By this time I was so upset and angry that I could not continue to stay there. Besides, by leaving I hoped it would give Harry a better chance to find a good bull. That was fair in my mind as Harry had spent as much time as the rest of us looking for my bull and didn’t complain for a second. As an FYI, Harry complained to me that he was told more than once that there would be no more than four-possibly five hunters in camp and we had nine. In the time since the hunt I have calculated that with the price of the hunt, all the gear I bought after 20 plus years of not hunting, gas there and back, motels and meals, that one call by my guide saying he saw blood was worth about ,500.00. I have seen hunting programs on TV where a shot is taken and blood is clearly drawn and a blood trail leads to no animal, by virtue of a video camera, they later believe to have found that animal walking around (at least they think it is the same animal) and the hunt continues–and not necessarily for that same animal.

Will I ever do this again? No. I will never put my hunt in anyone else’s hands but my own. I am still angry—not because I didn’t bring home a bull elk, I know no hunt is a guaranteed animal, but because of one person’s statement but no evidence ended my hunt three days before it should have ended. Any way you slice it, this was not a well organized or equipped hunt. People could have been injured or drowned crossing the river in that goofy boat and canoe paddle set-up–no one was wearing life jackets and even if you had survived possibly being sucked under a cut-bank and overgrown willows in the dark, hypothermia was certainly a real possibility. I am not a young man at 65 and Harry was older than me by three or four years, and what elk we did see seemed to be around the river bottom.

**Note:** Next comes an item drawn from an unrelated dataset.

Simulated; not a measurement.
{"material": "amorphous La₀.₇Ca₀.₃O₁.₃₅ on 4H-SiC", "family": "amorphous insulators on GaN and silicon carbide", "design": {"channel": "4H-SiC", "host": "La", "guest": "Ca", "share": 0.3, "nitrogen": 0}, "what": "one periodic stack of amorphous La₀.₇Ca₀.₃O₁.₃₅ and 4H-SiC(0001), with two interfaces", "formula": "Ca11La26C120H24O62Si120", "method": "Quenched from the melt with the learned potential PET-MAD, and partly relaxed in r²SCAN with the channel's inner planes held. The barriers use this stack's line-up, HSE06 edges for the channel, and dielectric-dependent PBE0 edges for the vibrating glass. The channel is two mirrored halves, whose backs are capped with hydrogen and face each other across a gap.", "check_against_measurements": {"summary": "Barriers for holes were compared with 18 photoemission values from three groups, mostly of simple oxides on GaN. A change of insulator within one group's values was 0.63 eV off, against 1.03 eV for predicting no change, but among the metal oxides alone it was hardly better than predicting no change. Barriers for electrons failed the same check (1.6 eV off, no better than no change), and oxynitrides, the interface's own dipole and the other properties are unchecked.", "properties": {"barrier for holes": {"bar": "missed, with an error in a change of 0.63 eV, where 0.5 was allowed and predicting no change gives 1.03", "least_change_taken_as_resolved": "0.65 eV"}}, "failed": {"barrier for electrons": "an error in a change of 1.63 eV, against a bar of 0.50 and 1.60 for predicting no change"}}, "known_limit": "Against 12 measured cases on GaN and SiC, ten of this method's conduction edges were within about 0.8 eV, as often high as low. MgO's was about 3 eV too low, and that of an oxide of Al and Ti 1.5 eV too high. So a change in the barrier for electrons between insulators was no better than predicting none.", "caveats": ["By our own rule, a cell is partly crystallised if its cations' strongest Bragg peak is over half a perfect crystal's. Glassy ones have 0.15 to 0.4 of it, and some lie between.", "The hybrid's gaps of these glasses can miss those of real films by about 2 eV either way. Silica's is 9.9 eV against a measured 8.9 (Afanas'ev and Stesmans, 2000), and MgO's barriers on GaN are 2.3 eV for holes and 0.1 for electrons, against a measured 1.2 and 2.8 (Supardan and colleagues, 2019)."], "quench_ps": 13.8, "partly_crystallised": false, "strongest_bragg_peak_of_the_cations": 0.268, "barriers_ev": {"electrons": -0.458, "holes": 2.259}, "r2scan_gap_at_one_k_point_ev": 1.735, "largest_force_left_ev_angstrom": 0.448, "structure_from_learned_potential": {"lattice_angstrom": [[9.228, 5.328, 0.0], [-9.228, 5.328, 0.0], [0.0, 0.0, 48.011]], "sites_fractional": [["Si", 0.0035, 0.5012, 0.5706], ["Si", 0.1702, 0.8343, 0.5706], ["Si", 0.0041, 0.9987, 0.5647], ["Si", 0.1649, 0.3297, 0.5732], ["Si", 0.3342, 0.6657, 0.5732], ["Si", 0.336, 0.1656, 0.5735], ["Si", 0.4986, 0.4985, 0.5721], ["Si", 0.6727, 0.836, 0.5722], ["Si", 0.5045, 0.0003, 0.5718], ["Si", 0.669, 0.3281, 0.5691], ["Si", 0.8334, 0.6667, 0.571], ["Si", 0.8355, 0.1696, 0.5691], ["C", 0.1704, 0.6681, 0.5578], ["C", 0.3368, 0.0015, 0.5583], ["C", 0.1717, 0.1682, 0.5581], ["C", 0.3312, 0.4971, 0.5591], ["C", 0.503, 0.832, 0.559], ["C", 0.5002, 0.3321, 0.5585], ["C", 0.6665, 0.6666, 0.5583], ["C", 0.8363, 0.0008, 0.557], ["C", 0.6677, 0.1628, 0.556], ["C", 0.8352, 0.5006, 0.5575], ["C", 0.0013, 0.8303, 0.5568], ["C", 0.0037, 0.3345, 0.5574], ["Si", 0.1679, 0.667, 0.5187], ["Si", 0.3346, 0.0008, 0.5189], ["Si", 0.1684, 0.1679, 0.5183], ["Si", 0.3325, 0.4995, 0.5193], ["Si", 0.5001, 0.8326, 0.5193], ["Si", 0.4994, 0.3329, 0.519], ["Si", 0.6658, 0.6662, 0.5189], ["Si", 0.8331, 0.9998, 0.5176], ["Si", 0.6664, 0.1657, 0.5177], ["Si", 0.8336, 0.5002, 0.5184], ["Si", 0.0001, 0.8323, 0.5176], ["Si", 0.0012, 0.3342, 0.5184], ["C", 0.1667, 0.5, 0.5053], ["C", 0.3333, 0.8333, 0.5053], ["C", 0.1667, 1.0, 0.5053], ["C", 0.3333, 0.3333, 0.5053], ["C", 0.5, 0.6667, 0.5053], ["C", 0.5, 0.1667, 0.5053], ["C", 0.6667, 0.5, 0.5053], ["C", 0.8333, 0.8333, 0.5053], ["C", 0.6667, 1.0, 0.5053], ["C", 0.8333, 0.3333, 0.5053], ["C", 0.0, 0.6667, 0.5053], ["C", 0.0, 0.1667, 0.5053], ["Si", 0.1667, 0.5, 0.4659], ["Si", 0.3333, 0.8333, 0.4659], ["Si", 0.1667, 1.0, 0.4659], ["Si", 0.3333, 0.3333, 0.4659], ["Si", 0.5, 0.6667, 0.4659], ["Si", 0.5, 0.1667, 0.4659], ["Si", 0.6667, 0.5, 0.4659], ["Si", 0.8333, 0.8333, 0.4659], ["Si", 0.6667, 1.0, 0.4659], ["Si", 0.8333, 0.3333, 0.4659], ["Si", 0.0, 0.6667, 0.4659], ["Si", 0.0, 0.1667, 0.4659], ["C", 0.1667, 0.6667, 0.4528], ["C", 0.3333, 0.0, 0.4528], ["C", 0.1667, 0.1667, 0.4528], ["C", 0.3333, 0.5, 0.4528], ["C", 0.5, 0.8333, 0.4528], ["C", 0.5, 0.3333, 0.4528], ["C", 0.6667, 0.6667, 0.4528], ["C", 0.8333, 0.0, 0.4528], ["C", 0.6667, 0.1667, 0.4528], ["C", 0.8333, 0.5, 0.4528], ["C", 0.0, 0.8333, 0.4528], ["C", 0.0, 0.3333, 0.4528], ["Si", 0.1667, 0.6667, 0.4134], ["Si", 0.3333, 0.0, 0.4134], ["Si", 0.1667, 0.1667, 0.4134], ["Si", 0.3333, 0.5, 0.4134], ["Si", 0.5, 0.8333, 0.4134], ["Si", 0.5, 0.3333, 0.4134], ["Si", 0.6667, 0.6667, 0.4134], ["Si", 0.8333, 0.0, 0.4134], ["Si", 0.6667, 0.1667, 0.4134], ["Si", 0.8333, 0.5, 0.4134], ["Si", 0.0, 0.8333, 0.4134], ["Si", 0.0, 0.3333, 0.4134], ["C", 1.0, 0.5, 0.4005], ["C", 0.1667, 0.8333, 0.4005], ["C", 0.0, 0.0, 0.4005], ["C", 0.1667, 0.3333, 0.4005], ["C", 0.3333, 0.6667, 0.4005], ["C", 0.3333, 0.1667, 0.4005], ["C", 0.5, 0.5, 0.4005], ["C", 0.6667, 0.8333, 0.4005], ["C", 0.5, 1.0, 0.4005], ["C", 0.6667, 0.3333, 0.4005], ["C", 0.8333, 0.6667, 0.4005], ["C", 0.8333, 0.1667, 0.4005], ["Si", 1.0, 0.5, 0.361], ["Si", 0.1667, 0.8333, 0.361], ["Si", 0.0, 0.0, 0.361], ["Si", 0.1667, 0.3333, 0.361], ["Si", 0.3333, 0.6667, 0.361], ["Si", 0.3333, 0.1667, 0.361], ["Si", 0.5, 0.5, 0.361], ["Si", 0.6667, 0.8333, 0.361], ["Si", 0.5, 1.0, 0.361], ["Si", 0.6667, 0.3333, 0.361], ["Si", 0.8333, 0.6667, 0.361], ["Si", 0.8333, 0.1667, 0.361], ["C", 0.1667, 0.6667, 0.3479], ["C", 0.3333, 0.0, 0.3479], ["C", 0.1667, 0.1667, 0.3479], ["C", 0.3333, 0.5, 0.3479], ["C", 0.5, 0.8333, 0.3479], ["C", 0.5, 0.3333, 0.3479], ["C", 0.6667, 0.6667, 0.3479], ["C", 0.8333, 0.0, 0.3479], ["C", 0.6667, 0.1667, 0.3479], ["C", 0.8333, 0.5, 0.3479], ["C", 0.0, 0.8333, 0.3479], ["C", 0.0, 0.3333, 0.3479], ["H", 0.1667, 0.6667, 0.3256], ["H", 0.3333, 0.0, 0.3256], ["H", 0.1667, 0.1667, 0.3256], ["H", 0.3333, 0.5, 0.3256], ["H", 0.5, 0.8333, 0.3256], ["H", 0.5, 0.3333, 0.3256], ["H", 0.6667, 0.6667, 0.3256], ["H", 0.8333, 0.0, 0.3256], ["H", 0.6667, 0.1667, 0.3256], ["H", 0.8333, 0.5, 0.3256], ["H", 0.0, 0.8333, 0.3256], ["H", 0.0, 0.3333, 0.3256], ["Si", 0.0068, 0.4987, 0.0001], ["Si", 0.1592, 0.8229, 0.0008], ["Si", 0.004, 0.9966, 0.9997], ["Si", 0.1678, 0.3343, 0.9996], ["Si", 0.3381, 0.6701, 0.0006], ["Si", 0.3322, 0.1685, 0.0002], ["Si", 0.4986, 0.4993, 0.9984], ["Si", 0.6676, 0.8463, 0.9987], ["Si", 0.4892, 0.9975, 0.0007], ["Si", 0.6653, 0.3303, 0.9985], ["Si", 0.8305, 0.6697, 0.0001], ["Si", 0.8336, 0.1688, 0.0002], ["C", 0.169, 0.664, 0.0139], ["C", 0.3247, 0.9976, 0.0134], ["C", 0.1664, 0.1677, 0.013], ["C", 0.3341, 0.5001, 0.0127], ["C", 0.5003, 0.8372, 0.0135], ["C", 0.5017, 0.3345, 0.0124], ["C", 0.6632, 0.671, 0.0116], ["C", 0.8376, 0.003, 0.0125], ["C", 0.6632, 0.1645, 0.0125], ["C", 0.8347, 0.4999, 0.0111], ["C", 0.9974, 0.83, 0.0139], 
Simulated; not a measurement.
{"formula": "RbGaCr2O8", "space_group": "C2/m", "property": "lattice thermal conductivity", "of": {"temperature_K": 300}, "method": {"name": "the phonons' Boltzmann equation with three-phonon, four-phonon and isotope scattering, and wave-like tunnelling between branches, on forces from r²SCAN", "program": "The DFT code, phono3py 4.13 and FourPhonon 1.3, with our own scripts for the force constants", "known_error": "In our test of r²SCAN near 300 K on 7 crystals with such strongly damped phonons, it was typically a factor of 1.4 from the measured value, and mostly too low."}, "notes": ["The crystal is taken as perfectly ordered, and any mixing of its elements on one kind of site, as in a solid solution, would usually lower the conductivity, and greatly if their masses differ widely.", "The conductivity is a mean over directions, for the perfect lattice as it is at 0 K, whether or not that survives to this temperature.", "The force constants were fitted to the forces in 118 randomly displaced supercells, with Born charges found by perturbation theory with r²SCAN.", "The strongest bonds set the cubic forces' share, which says little of a loosely held atom.", "The carriers' medians are weighted by the heat that each mode carries, and that of the free path needn't be the product of the other two. These medians follow whichever modes still carry the heat, so more scattering can raise them.", "The carriers' speed along a direction is only its part that way, and the figures that name no direction are of the mean.", "Branches are counted from the lowest at each wavevector.", "The phonons' mesh has 630 wavevectors, and a listed mode's share of the heat is that of all its equivalent wavevectors together. The modes nearest Γ also stand for the longer waves that the mesh misses, so their shares, and those of the lowest frequencies, depend on the mesh. The four-phonon rates are sampled at random, so the lifetime and share of a mode that is scattered mostly that way can be far off.", "Tunnelling between branches is in the conductivity, and is left out of the shares of the heat and of the medians.", "An element's sites are numbered in the order in which the structure lists them.", "Wavevectors q are in the reciprocal axes of the conventional cell.", "The remaining notes are on the crystal's structure and ground state.", "In a chromate or an alkali metal's vanadate, the gap in r²SCAN can be too wide, as four were by 15 to 23% in our tests."], "caution": "Some of these results are doubtful; see the notes after them.", "values": {"conductivity_W_per_m_K": 1.2, "conductivity_by_axis_W_per_m_K": {"a": 1.1, "b": 1.8, "c": 0.61}, "isotopically_pure_conductivity_W_per_m_K": 1.2, "conductivity_in_100_nm_grains_W_per_m_K": 1.1, "conductivity_by_axis_within_one_100_nm_grain_W_per_m_K": {"a": 1.0, "b": 1.7, "c": 0.55}, "frequency_below_which_heat_is_carried_in_100_nm_grains_cm-1": {"50%": 84, "90%": 347}, "percent_of_heat_by_the_lowest_three_branches_in_100_nm_grains": 42, "lattice_thermal_diffusivity_mm2_per_s": 0.6, "isochoric_heat_capacity_MJ_per_m3_K": 1.94, "heat_carriers": {"median_free_path_nm": 2.0, "median_speed_km_per_s": 1.9, "median_lifetime_ps": 1.2, "percent_of_heat_capacity_that_carries_half_the_heat": 4.4}, "heat_carriers_along_the_best_direction": {"median_speed_km_per_s": 1.7, "median_lifetime_ps": 0.99, "percent_of_heat_capacity_that_carries_half_the_heat": 3.5}, "heat_carriers_along_the_worst_direction": {"median_speed_km_per_s": 1.5, "median_lifetime_ps": 3.6, "percent_of_heat_capacity_that_carries_half_the_heat": 0.36}, "frequency_below_which_heat_is_carried_cm-1": {"50%": 75, "90%": 339}, "percent_of_heat_by_frequency_cm-1": {"0 to 50": 39, "50 to 100": 19, "100 to 150": 8, "150 to 200": 11, "200 to 250": 6, "250 to 300": 4, "300 to 350": 3, "350 to 400": 4, "over 400": 5}, "percent_of_heat_by_branch": {"1": 11, "2": 16, "3": 19, "4": 6, "5": 6, "6": 3, "7 to 36": 40}, "modes_that_carry_the_most_heat": [{"branch": 3, "at": "q = (1/5, 1/9, 0)", "equivalent_wavevectors": 4, "frequency_cm-1": 48, "speed_km_per_s": 4.3, "lifetime_ps": 5.9, "percent_of_heat": 2.9}, {"branch": 3, "at": "q = (0, 0, 1/7)", "equivalent_wavevectors": 2, "frequency_cm-1": 22, "speed_km_per_s": 3.6, "lifetime_ps": 15, "percent_of_heat": 2.4}, {"branch": 3, "at": "q = (0, 1/9, 1/7)", "equivalent_wavevectors": 4, "frequency_cm-1": 45, "speed_km_per_s": 4.8, "lifetime_ps": 4.1, "percent_of_heat": 2.3}, {"branch": 3, "at": "q = (0, 1/9, 0)", "equivalent_wavevectors": 2, "frequency_cm-1": 41, "speed_km_per_s": 5.4, "lifetime_ps": 4.1, "percent_of_heat": 1.8}, {"branch": 3, "at": "q = (1/5, 0, 0)", "equivalent_wavevectors": 2, "frequency_cm-1": 29, "speed_km_per_s": 3.4, "lifetime_ps": 8.1, "percent_of_heat": 1.7}, {"branch": 2, "at": "q = (1/5, 0, 0)", "equivalent_wavevectors": 2, "frequency_cm-1": 21, "speed_km_per_s": 2.5, "lifetime_ps": 13, "percent_of_heat": 1.5}, {"branch": 2, "at": "q = (0, 1/9, 1/7)", "equivalent_wavevectors": 4, "frequency_cm-1": 23, "speed_km_per_s": 2.3, "lifetime_ps": 9.7, "percent_of_heat": 1.3}, {"branch": 1, "at": "q = (0, 1/9, 1/7)", "equivalent_wavevectors": 4, "frequency_cm-1": 20, "speed_km_per_s": 2.3, "lifetime_ps": 9.2, "percent_of_heat": 1.2}], "heat_capacity_weighted_anharmonic_linewidth_percent_of_frequency": 5.0, "that_linewidth_without_four_phonon_scattering_percent": 3.3, "cubic_forces_at_classical_thermal_displacements_percent_of_harmonic": 14, "four_phonon_percent_of_heat_carrying_phonons_scattering": 29, "tunnelling_percent_of_conductivity": 25}, "structure": {"cell": {"a": 8.59, "b": 5.442, "c": 8.035, "beta": 95.94}, "sites": [["Rb", "2a", 0, 0, 0], ["Ga", "2c", 0, 0, 0.5], ["Cr", "4i", 0.3771, 0, 0.695], ["O", "4i", 0.2278, 0, 0.5518], ["O", "4i", 0.3231, 0, 0.8794], ["O", "8j", 0.0159, 0.2491, 0.327]], "relaxed_in": "r²SCAN", "starting_structure": "a calculated one from the Materials Cloud three-dimensional crystals database, as copied in the data set Massive Atomic Diversity"}, "ground_state": {"method": "r²SCAN", "program": "dft", "energy_above_hull_meV_per_atom": 0, "magnetic_order": "none"}, "notes_on_the_results": {"notes": ["The conductivity would be 42% higher without four-phonon scattering, and 1% lower in the relaxation-time approximation.", "Our own correction for the longest sound waves, which phono3py's mesh samples poorly, gives 7% of the conductivity.", "The grains' walls are taken to scatter every phonon. The conductivity in grains includes 0.29 W/(m K) of tunnelling, which was calculated again with the walls' scattering added to the modes' widths. The values by axis within one grain include tunnelling.", "Tunnelling isn't calculated again for the mean values without four-phonon scattering and with one isotope of each element, but is held at 0.29 W/(m K).", "By the fitted force constants, the lowest optical mode at Γ is 55 cm⁻¹, moving the atoms mostly along a, with 76% of its kinetic energy on Rb; and the lowest mode of the waves that double the cell, at q = (0, 0, 1/2), is 31 cm⁻¹, moving the atoms mostly along a, with 41% of its kinetic energy on O (21% on O3 and 12% on O1), 34% on Cr and 26% on Ga. Under 40 cm⁻¹ the fit can be off by tens of cm⁻¹, and can hide a weak instability. A mode can be low because its atoms are heavy, so these shares needn't show which atom is held most loosely.", "At 300 K its phonons are strongly damped. Heat then also shifts their frequencies, which is left out, and can change the value by a third or more.", "The widths and the four-phonon share may be too high, and the conductivity too low, since the crystal has stiff bonds, with phonons up to 1041 cm⁻¹, and where such bonds swing, as in a molecular ion, this method can overstate four-phonon scattering.", "A separate calculation of its harmonic spectrum, by frozen waves, found no imaginary mode at its own wavevectors."]}, "run_times": {"this_property": ["Drawing of randomly displaced supercells: 2 s on 4 vCPUs (AMD EPYC).", "r²SCAN single point, 62 runs: from 13 s (36 atoms, 6 k-points) to 25 s (60 atoms, 4 k-points) on 4 vCPUs (AMD EPYC), summing to 20 min.", "r²SCAN single point, 60 runs: from 7 s (48 atoms, 2×2×2 k-mesh) to 13 s (60 atoms, 2×2×2 k-mesh) on 16 vCPUs, summing to 9.8 min.", "r²SCAN DFPT permittivity and Born charges with their ground state (12 atoms, 96 k-points, further k-points of its own for the field's response): 14 s on 16 vCPUs (AMD EPYC).", "phono3py and FourPhonon, phonon Boltzmann transport with three-phonon scattering and randomly sampled four-phonon processes, after a fit of force constants to given forces (12 atoms, 630 three-phonon q-points): 7.0 min on 16 vCPUs (AMD EPYC).", "Together these used 5.8 vCPU-hours."]}}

Never again!

  • Overall, my trip was not so great. Get a better boat with oars in oar locks and life jackets for those times when the guides have to ferry hunters across the river to look for bulls—whether hit or not. Have a better range to check rifles for sight-in. There is no table or platform to set up on. Shooting off of sticks is fine if the rifle is already online but if there should be a scope problem you could go through a lot of ammo trying to sight in off of shooting sticks.
  • My outfitter’s communication before, during and after the trip was terrible.
  • My guide was fair.
  • Physically, the trip was difficult.
  • The food and accommodations were fair.
  • My consultant’s communication before, during and after the trip was good.
  • My consultant was good enough.
  • Would you book another trip with us in the future? No. As I said earlier, I only talked to the outfitter once when he called me from somewhere on the rodeo circuit, and that was about four months before the hunt and I had to contact my consultant, who contacted him to get that call. I was never able to make contact with anyone else except for just before the hunt, his wife emailed me at my motel in Meeker to let me know who would meet me in Meeker and where. That is the only contact I had with the outfitter.